I kept the scope ruthless. Four areas, nothing else.

Developer experience. CI/CD pipelines, a shared staging environment, deployment tooling that didn’t require tribal knowledge. This was the first thing we tackled because it was the loudest pain point.

Runtime infrastructure. Databases, caches, message queues. Standardized. Documented. Not six different Postgres configurations floating around.

Observability. Centralized logging and monitoring. One place to look when things go wrong. This alone saved us hours every incident.

Security defaults. Secrets management that wasn’t “put it in an environment variable and hope.” Auth tooling that product teams could plug into without reading a novel.

Treat it like a product or it dies

Here is the thing I didn’t expect. Building the platform was the easy part. Getting people to use it? That was the actual job.

We had product engineers with muscle memory. They knew their janky deploy scripts. They didn’t trust our new pipeline. Fair enough. So I stopped thinking of the platform as infrastructure and started thinking of it as a product. Our users were the product teams. If they didn’t adopt what we built, we failed. Full stop.

This meant sitting with teams. Watching them work. Asking dumb questions like “why did you just do that manually?” and then going back and automating whatever that was. It meant writing docs that were actually useful, not docs that checked a box. It meant having a Slack channel where people got answers fast.
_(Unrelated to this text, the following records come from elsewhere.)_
Relaxed structures from a DFT study of Rh(acac)3 adsorbed on hydroxylated α-Al2O3(0001), with 15.3 bridging OH per nm²

They can include metastable forms and reference structures, such as a clean host or a free molecule. Learned potentials proposed many of the starting structures, and made any amorphous part.

The free adsorbate (C15H21O6Rh), relaxed in r2SCAN+rVV10:
43
C15H21O6Rh
Rh 0 0 -0.001
C 2.739 -0.734 -3.16
C 1.898 0.009 -2.161
O 1.2 -0.744 -1.413
C 1.948 1.408 -2.13
C 1.242 2.26 -1.273
C 1.429 3.747 -1.397
O 0.424 1.917 -0.363
H 3.317 -0.065 -3.793
H 3.415 -1.406 -2.629
H 2.093 -1.356 -3.782
H 2.604 1.882 -2.846
H 2.148 4.01 -2.168
H 1.759 4.149 -0.438
H 0.466 4.209 -1.623
C 2.731 0.1 3.249
C 1.451 0.23 2.471
O 1.559 -0.084 1.245
C 0.293 0.664 3.127
C -0.979 0.84 2.569
C -2.104 1.321 3.442
O -1.314 0.638 1.36
H 2.614 0.39 4.29
H 3.076 -0.934 3.197
H 3.5 0.718 2.782
H 0.392 0.887 4.18
H -2.493 2.257 3.04
H -1.792 1.471 4.473
H -2.919 0.596 3.41
C -1.512 -3.933 0.513
C -1.362 -2.532 -0.009
O -0.408 -1.883 0.523
C -2.241 -2.072 -0.997
C -2.25 -0.808 -1.599
C -3.282 -0.499 -2.646
O -1.458 0.156 -1.355
H -0.588 -4.484 0.329
H -2.345 -4.459 0.052
H -1.656 -3.901 1.594
H -2.995 -2.769 -1.332
H -3.881 0.352 -2.317
H -2.781 -0.201 -3.568
H -3.935 -1.346 -2.845

A slab (Al49C15H42O90Rh), relaxed in r2SCAN+rVV10 with the first 35 atoms held:
197
Lattice="12.5758 0 0 -6.2879 10.891 0 0 0 31" pbc="T T F"
Al 0.001 0 5
Al 8.085 1.556 5
Al 3.594 3.112 5
Al -0.897 4.668 5
Al 7.187 6.224 5
Al 2.696 7.78 5
Al -1.796 9.335 5
O 11.002 0.59 5.137
O 1.299 1.069 5.137
O 3.871 1.453 5.137
O 6.511 2.146 5.137
O 9.383 2.625 5.137
O -0.621 3.009 5.137
O 2.019 3.702 5.137
O 4.892 4.181 5.137
O 7.464 4.565 5.137
O -2.472 5.258 5.137
O 0.401 5.737 5.137
O 2.972 6.121 5.137
O 5.612 6.814 5.137
O -4.091 7.293 5.137
O -1.519 7.677 5.137
O 1.121 8.369 5.137
O 3.994 8.848 5.137
O 6.565 9.233 5.137
O -3.37 9.925 5.137
O -0.498 10.404 5.137
O 2.074 10.789 5.137
Al 5.391 1.038 6.002
Al 0.899 2.594 6.002
Al 8.984 4.149 6.002
Al 4.492 5.705 6.002
Al 0.001 7.261 6.002
Al -4.49 8.817 6.002
Al 3.594 10.373 6.002
Al 2.694 0.52 6.281
Al 10.781 2.075 6.281
Al 6.289 3.63 6.28
Al 1.797 5.187 6.282
Al -2.694 6.742 6.279
Al 5.39 8.299 6.282
Al 0.9 9.854 6.28
O 4.274 0.066 7.279
O 6.79 0.558 7.276
O 9.601 0.931 7.28
O -0.217 1.623 7.281
O 2.297 2.118 7.279
O 5.108 2.49 7.277
O 7.871 3.174 7.28
O 10.382 3.67 7.276
O 0.614 4.046 7.278
O 3.376 4.734 7.283
O 5.889 5.226 7.277
O 8.697 5.601 7.277
O -1.115 6.292 7.278
O 1.399 6.783 7.278
O 4.208 7.155 7.282
O 6.97 7.844 7.281
O -3.095 8.339 7.28
O -0.284 8.712 7.279
O 2.481 9.4 7.282
O 4.995 9.893 7.281
O -4.776 10.267 7.281
Al 8.089 1.55 8.15
Al -0.896 4.669 8.149
Al 7.184 6.221 8.146
Al -1.797 9.337 8.146
Al 0.002 0.003 8.158
Al 3.594 3.111 8.155
Al 2.695 7.777 8.152
Al 5.388 1.04 8.607
Al 0.896 2.599 8.615
Al 8.984 4.144 8.607
Al 4.484 5.704 8.614
Al -0.004 7.264 8.613
Al -4.493 8.82 8.608
Al 3.599 10.37 8.614
O -2.288 5.149 9.449
O 8.366 0.116 9.466
O 11.193 0.467 9.475
O 1.111 0.964 9.461
O 3.873 1.686 9.454
O 6.7 2.027 9.464
O 9.202 2.515 9.468
O -0.623 3.237 9.466
O 2.196 3.599 9.477
O 4.705 4.075 9.466
O 7.459 4.776 9.456
O 0.211 5.639 9.464
O 2.968 6.344 9.472
O 5.796 6.693 9.471
O 8.29 7.186 9.471
O -1.535 7.908 9.461
O 1.308 8.258 9.468
O 3.815 8.741 9.471
O 6.572 9.442 9.474
O -3.192 9.82 9.474
O -0.679 10.298 9.456
Al 2.7 0.55 10.391
Al 10.792 2.068 10.391
Al 6.288 3.611 10.379
Al 1.784 5.189 10.411
Al -2.7 6.745 10.368
Al 5.4 8.29 10.39
Al 0.901 9.849 10.386
Al 0.012 0.007 10.738
Al 8.074 1.567 10.721
Al 3.576 3.147 10.731
Al -0.934 4.7 10.715
Al 7.162 6.198 10.716
Al 2.682 7.794 10.72
Al -1.811 9.372 10.71
O 8.725 5.783 11.54
O -0.285 8.87 11.547
O 4.09 0.003 11.606
O 6.939 0.44 11.6
H 4.839 0.622 11.632
O 9.613 1.092 11.576
O -0.413 1.548 11.609
O 2.437 2.03 11.575
H 0.339 2.164 11.617
O 5.118 2.645 11.56
O 7.67 3.089 11.629
O 10.514 3.565 11.602
H 8.437 3.687 11.628
O 0.588 4.261 11.603
O 3.17 4.663 11.639
O 6.034 5.082 11.6
O -1.351 6.235 11.602
O 1.548 6.686 11.619
O 4.224 7.324 11.577
O -2.997 8.285 11.624
O 2.287 9.322 11.623
O 5.181 9.764 11.627
H 3.03 9.95 11.639
O -4.738 10.565 11.642
H 3.913 5.288 11.659
H -0.598 6.846 11.662
O 6.764 7.711 11.651
H 7.609 8.179 11.652
H -4.308 9.741 11.888
H 7.296 0.166 12.447
H 2.693 1.651 12.418
H 6.416 4.79 12.429
H 9.046 5.79 12.443
H 9.78 1.374 12.476
H 5.28 2.882 12.473
H -1.696 3.342 12.462
H 0.622 4.614 12.496
H 1.897 6.397 12.466
H 4.369 7.61 12.478
H -2.633 7.966 12.458
H -0.164 9.047 12.479
H 5.596 9.5 12.452
H 0.626 1.947 13.704
H 7.23 6.592 13.661
H 1.468 9.23 13.659
H 1.717 3.337 13.794
H 7.589 4.908 14.096
H -0.018 9.951 14.341
C 1.068 2.687 14.377
C 7.423 5.91 14.496
C 0.917 9.441 14.587
O -0.14 4.689 14.718
O -2.82 5.915 14.771
O -0.426 7.542 14.892
H 1.657 2.143 15.12
C -0.008 3.468 15.07
H 6.544 5.909 15.139
H 1.533 10.099 15.198
C 8.65 6.333 15.253
C 0.612 8.154 15.299
Rh -1.151 5.968 15.916
C -0.781 2.791 16.025
H -0.583 1.731 16.121
C 1.495 7.739 16.306
C -4.098 7.147 16.378
H 2.355 8.371 16.477
H 7.464 7.455 16.594
C -1.747 3.325 16.877
O -2.044 4.556 17.006
O 0.415 5.783 17.134
C 1.382 6.609 17.118
O -1.876 7.293 17.218
C -3.105 7.618 17.238
H 8.983 2.5 17.538
H 10.351 1.373 17.676
C 10.045 2.412 17.777
H 2.918 5.328 17.838
C 2.472 6.29 18.102
H 3.248 7.051 18.117
H -2.917 9.526 18.157
C -3.462 8.594 18.323
H -4.528 8.804 18.352
H 10.169 2.732 18.813
H 2.041 6.183 19.098
H -3.137 8.199 19.286

A slab (Al49C15H42O90Rh), relaxed in r2SCAN+rVV10 with the first 35 atoms held:
197
Lattice="12.5758 0 0 -6.2879 10.891 0 0 0 31" pbc="T T F"
Al 0.001 0 5
Al 8.085 1.556 5
Al 3.594 3.112 5
Al -0.897 4.668 5
Al 7.187 6.224 5
Al 2.696 7.78 5
Al -1.796 9.335 5
O 11.002 0.59 5.137
O 1.299 1.069 5.137
O 3.871 1.453 5.137
O 6.511 2.146 5.137
O 9.383 2.625 5.137
O -0.621 3.009 5.137
O 2.019 3.702 5.137
O 4.892 4.181 5.137
O 7.464 4.565 5.137
O -2.472 5.258 5.137
O 0.401 5.737 5.137
O 2.972 6.121 5.137
O 5.612 6.814 5.137
O -4.091 7.293 5.137
O -1.519 7.677 5.137
O 1.121 8.369 5.137
O 3.994 8.848 5.137
O 6.565 9.233 5.137
O -3.37 9.925 5.137
O -0.498 10.404 5.137
O 2.074 10.789 5.137
Al 5.391 1.038 6.002
Al 0.899 2.594 6.002
Al 8.984 4.149 6.002
Al 4.492 5.705 6.002
Al 0.001 7.261 6.002
Al -4.49 8.817 6.002
Al 3.594 10.373 6.002
Al 2.695 0.52 6.281
Al 10.78 2.075 6.281
Al 6.288 3.631 6.281
Al 1.797 5.186 6.281
Al -2.694 6.742 6.281
Al 5.391 8.298 6.28
Al 0.899 9.854 6.281
O 4.275 0.065 7.281
O 6.789 0.559 7.279
O 9.597 0.933 7.28
O -0.217 1.621 7.281
O 2.297 2.114 7.276
O 5.105 2.488 7.28
O 7.867 3.177 7.282
O 10.38 3.671 7.278
O 0.613 4.045 7.278
O 3.378 4.733 7.277
O 5.892 5.227 7.277
O 8.7 5.6 7.28
O -1.115 6.288 7.283
O 1.398 6.782 7.279
O 4.209 7.157 7.277
O 6.971 7.845 7.28
O -3.092 8.339 7.279
O -0.283 8.712 7.279
O 2.479 9.4 7.281
O 4.992 9.895 7.279
O -4.774 10.268 7.278
Al 0.003 0 8.149
Al 8.085 1.555 8.149
Al -1.794 9.334 8.15
Al 3.592 3.112 8.151
Al -0.898 4.664 8.155
Al 7.188 6.222 8.151
Al 2.697 7.776 8.151
Al 5.382 1.04 8.611
Al 0.896 2.595 8.613
Al 8.98 4.151 8.613
Al 4.489 5.704 8.61
Al -0.001 7.259 8.612
Al -4.491 8.818 8.611
Al 3.591 10.373 8.61
O 8.363 0.121 9.466
O 11.181 0.476 9.473
O 1.111 0.963 9.466
O 3.863 1.675 9.467
O 6.691 2.033 9.471
O 9.196 2.522 9.469
O -0.628 3.23 9.46
O 2.206 3.593 9.457
O 4.706 4.076 9.462
O 7.461 4.787 9.466
O -2.289 5.143 9.472
O 0.213 5.628 9.47
O 2.973 6.345 9.457
O 5.798 6.7 9.466
O 8.299 7.187 9.466
O -1.52 7.901 9.463
O 1.304 8.258 9.47
O 3.807 8.743 9.465
O 6.566 9.455 9.462
O -3.191 9.814 9.472
O -0.683 10.3 9.465
Al 2.689 0.52 10.408
Al 10.781 2.076 10.388
Al 6.284 3.63 10.391
Al 1.8 5.185 10.389
Al -2.694 6.74 10.384
Al 5.392 8.294 10.378
Al 0.901 9.851 10.385
Al 12.556 0.014 10.714
Al 8.06 1.578 10.716
Al 3.564 3.131 10.719
Al -0.911 4.686 10.732
Al 7.165 6.242 10.723
Al 2.679 7.798 10.722
Al -1.82 9.356 10.716
O 6.945 0.439 11.612
H 4.811 0.63 11.581
O 9.595 1.115 11.591
O -0.422 1.538 11.619
O 2.429 2.014 11.604
H 0.343 2.139 11.641
O 5.106 2.659 11.564
O 7.661 3.096 11.633
O -2.031 3.556 11.629
O 0.631 4.219 11.559
O 3.174 4.654 11.622
O 6.039 5.112 11.612
H 3.929 5.266 11.648
O 8.707 5.766 11.57
O -1.32 6.22 11.619
O 1.558 6.668 11.598
H -0.571 6.84 11.621
O 4.221 7.319 11.561
O 6.767 7.765 11.629
O -2.946 8.227 11.608
O -0.28 8.88 11.573
O 2.275 9.319 11.635
O 5.145 9.768 11.603
O -4.777 10.447 11.592
O -2.211 10.884 11.615
H 8.409 3.717 11.651
H 7.523 8.377 11.654
H 3.03 9.931 11.662
H 7.371 0.147 12.422
H -1.611 3.279 12.447
H 6.428 4.824 12.441
H 1.944 6.34 12.413
H -2.553 7.946 12.437
H 5.57 9.449 12.403
H 9.694 1.492 12.466
H 2.711 1.84 12.508
H 5.207 2.938 12.474
H 0.869 4.22 12.489
H 8.872 6.03 12.475
H 4.391 7.556 12.472
H -0.129 9.177 12.47
H -4.647 10.761 12.489
H 11.378 0.43 13.468
H 5.103 0.715 13.538
H -0.073 5.966 13.589
H 0.894 7.311 14.243
H 5.897 2.066 14.34
C 11.293 0.192 14.531
C 5.404 1.106 14.511
C 0.407 6.364 14.48
H 5.531 10.138 14.696
H 10.245 0.07 14.803
O 1.181 4.159 14.767
O 3.337 2.133 14.915
H 6.118 0.423 14.971
O 0.63 1.415 15.046
C 1.355 5.379 15.103
H -0.375 6.569 15.219
C -0.604 1.268 15.32
C 4.189 1.295 15.367
Rh 1.77 2.711 16.05
C 2.296 5.863 16.02
H 2.381 6.939 16.089
H 10.179 1.756 16.33
C 11.228 2.006 16.252
C 4.087 0.541 16.543
H -1.388 10.748 16.743
C 3.105 5.117 16.881
C -0.884 3.007 17.108
O 3.051 3.86 17.069
O 0.313 3.428 17.208
H 5.13 5.461 17.426
C 3.047 0.559 17.474
O 2.033 1.324 17.453
H 4.101 6.897 17.599
C 4.139 5.817 17.717
H 9.712 3.32 17.921
H -1.819 4.759 17.876
C -1.846 3.681 18.046
H -4.095 9.864 18.605
H -2.317 9.884 18.644
C -3.211 10.503 18.64
H 3.998 5.554 18.766
H -1.523 3.51 19.074
H 3.023 0.183 19.568

A slab (Al49C15H42O90Rh), relaxed in r2SCAN+rVV10 with the first 35 atoms held:
197
Lattice="12.5758 0 0 -6.2879 10.891 0 0 0 31" pbc="T T F"
Al 0.001 0 5
Al 8.085 1.556 5
Al 3.594 3.112 5
Al -0.897 4.668 5
Al 7.187 6.224 5
Al 2.696 7.78 5
Al -1.796 9.335 5
O 11.002 0.59 5.137
O 1.299 1.069 5.137
O 3.871 1.453 5.137
O 6.511 2.146 5.137
O 9.383 2.625 5.137
O -0.621 3.009 5.137
O 2.019 3.702 5.137
O 4.892 4.181 5.137
O 7.464 4.565 5.137
O -2.472 5.258 5.137
O 0.401 5.737 5.137
O 2.972 6.121 5.137
O 5.612 6.814 5.137
O -4.091 7.293 5.137
O -1.519 7.677 5.137
O 1.121 8.369 5.137
O 3.994 8.848 5.137
O 6.565 9.233 5.137
O -3.37 9.925 5.137
O -0.498 10.404 5.137
O 2.074 10.789 5.137
Al 5.391 1.038 6.002
Al 0.899 2.594 6.002
Al 8.984 4.149 6.002
Al 4.492 5.705 6.002
Al 0.001 7.261 6.002
Al -4.49 8.817 6.002
Al 3.594 10.373 6.002
Al 2.696 0.519 6.281
Al 10.78 2.075 6.281
Al 6.288 3.631 6.281
Al 1.797 5.186 6.281
Al -2.694 6.742 6.281
Al 5.391 8.298 6.28
Al 0.899 9.854 6.28
O 4.275 0.066 7.281
O 6.789 0.559 7.278
O 9.598 0.934 7.279
O -0.217 1.621 7.281
O 2.297 2.115 7.277
O 5.105 2.488 7.28
O 7.868 3.178 7.281
O 10.381 3.671 7.278
O 0.614 4.044 7.278
O 3.378 4.733 7.28
O 5.891 5.227 7.279
O 8.699 5.601 7.28
O -1.115 6.289 7.281
O 1.399 6.782 7.278
O 4.209 7.157 7.278
O 6.97 7.844 7.281
O -3.092 8.338 7.279
O -0.284 8.712 7.278
O 2.48 9.401 7.279
O 4.993 9.895 7.278
O -4.774 10.268 7.278
Al 8.085 1.555 8.149
Al 2.696 7.778 8.148
Al -1.795 9.335 8.149
Al -6.285 10.89 8.148
Al 3.592 3.11 8.152
Al -0.898 4.666 8.153
Al 7.188 6.222 8.152
Al 5.384 1.04 8.612
Al 0.896 2.594 8.612
Al 8.98 4.152 8.613
Al 4.489 5.703 8.61
Al -0.002 7.261 8.611
Al -4.491 8.817 8.612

Self-service was non-negotiable. If a team needed a new database, they should get it in minutes. Not file a ticket. Not wait for me to wake up. The moment we became a ticket queue, we became the bottleneck we were trying to eliminate.

How we built the team

I started alone, then pulled in one more person with strong ops background. That was the right call. You need someone who has been paged at 3 AM and someone who knows how to build tooling that doesn’t feel like punishment to use. Pure infra people build things that work but nobody can figure out. Pure app developers build things that look nice but fall over under load.

We stayed small. Two people, then three by Q4. Attached to engineering leadership, sitting next to the product teams. Physically close. That proximity matters more than any process. When you overhear someone complaining about deploys, you fix deploys. When you’re in a different building, you build things nobody asked for.

Golden paths over mandates

We never mandated anything. I hate mandates. Instead, we built golden paths — a service template, a default pipeline config, a monitoring setup that worked out of the box. You could ignore it all and do your own thing. But the golden path was so much easier that nobody bothered.

That’s the trick. Make the right thing the easy thing. Don’t write policies. Write code that makes the policy unnecessary.

We exposed platform capabilities through simple APIs. Want a database? Here’s a YAML spec, submit it, done. Want to deploy? Push to main. Want logs? They are already where you expect them.

apiVersion: platform.example.com/v1
kind: Database
metadata:
  name: billing-db
spec:
  engine: postgresql
  size: small

Nothing fancy. Deliberately boring. Boring infrastructure is good infrastructure.

What I would do differently

I waited too long to write documentation. The first three months, everything lived in my head and in Slack threads. That doesn’t scale. Even with three product teams, it doesn’t scale. Write the docs early, even if they are rough.

I also underestimated how much time support would eat. By September, I was spending most of my week answering questions and helping teams migrate. Almost no time left to build new capabilities. We fixed this by setting explicit office hours and protecting two full days per week for building. Should have done that from day one.

Where this goes next

We’re a small company. This setup works for our size. If the fintech startup doubles its engineering team, the platform group will need to split into focused sub-teams — developer experience, infrastructure, security. But not yet. Right now the right move is staying lean and staying close to the people we serve.

A platform team is a product team that happens to build infrastructure. The moment you forget the product part, you’re just an ops team with a fancier name. Keep your users close, build for self-service, and make the right path the easy path. That’s the whole playbook.